The **audio-dataset-converter** library allows the conversion between
various dataset formats of audio datasets.
Filters can be supplied as well, e.g., for cleaning up the data.

Dataset formats:

- classification: ADAMS (r/w), sub-dir (r/w), TXT (r/w)
- speech: ADAMS (r/w), CommonVoice (r/w), Festvox (r/w), Huggingface Audiofolder (r/w), TXT (r/w)

Changelog
=========

0.0.3 (2025-07-10)
------------------

- added `set-placeholder` filter for dynamically setting (temporary) placeholders at runtime
- added `--resume_from` option to relevant readers that allows resuming the data processing
  from the first file that matches this glob expression (e.g., `*/012345.wav`)
- requiring seppl>=0.2.17 now for resume, split group, skippable plugin support and avoiding deprecated use of pkg_resources
- `to-adams-sp` writer now uses `-t` short flag for the transcript like the `from-adams-sp` reader
- added the `from-multi` meta-reader that combines multiple base readers and returns their output
- added the `to-multi` meta-writer that forwards the data to multiple base writers
- using `wai_common` instead of `wai.common` now
- added `split_group` parameter to splittable writers (stream/batch)
- fixed the construction of the error messages in the pyfunc reader/filter/writer classes
- added `metadata-to-placeholder` filter to transfer meta-data files into placeholders


0.0.2 (2025-03-14)
===============
Your instructions
Answer these from the audio-dataset-converter text:
1. Which three dataset formats are listed for classification?
2. What does the `to-multi` meta-writer do?
3. Which short flag does the `to-adams-sp` writer now use for the transcript?
===============
Calculated properties

BaMg₂P₂ (P-3m1, trigonal), ε_biax = +1.5% in the (0001) plane by DFT-r2SCAN -> hole conductivity effective mass (directional harmonic mean) 0.402 m_e
hexagonal ZnSe, ε_biax = +3% in the (0001) plane, all other strains zero by WC -> hole conductivity effective mass (directional harmonic mean) 0.175 m_e [expt.: unstrained ZnSe (phase not stated): hole mass = 0.6 m_e (300 K, zincblende and wurtzite not distinguished)]
cubic K₂SnBr₆ (Fm-3m, cubic), keeping the K₂SeBr₆ lattice by DFT-r2SCAN (remark: doubtful) -> hole conductivity effective mass (directional harmonic mean) 1.046 m_e
Sc2InGaO6 (P-3m1) by DFT-PBE -> hole conductivity effective mass (directional harmonic mean) 0.689 m_e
===============
Solution
1. ADAMS, sub-dir and TXT.
2. It forwards the data to multiple base writers.
3. `-t`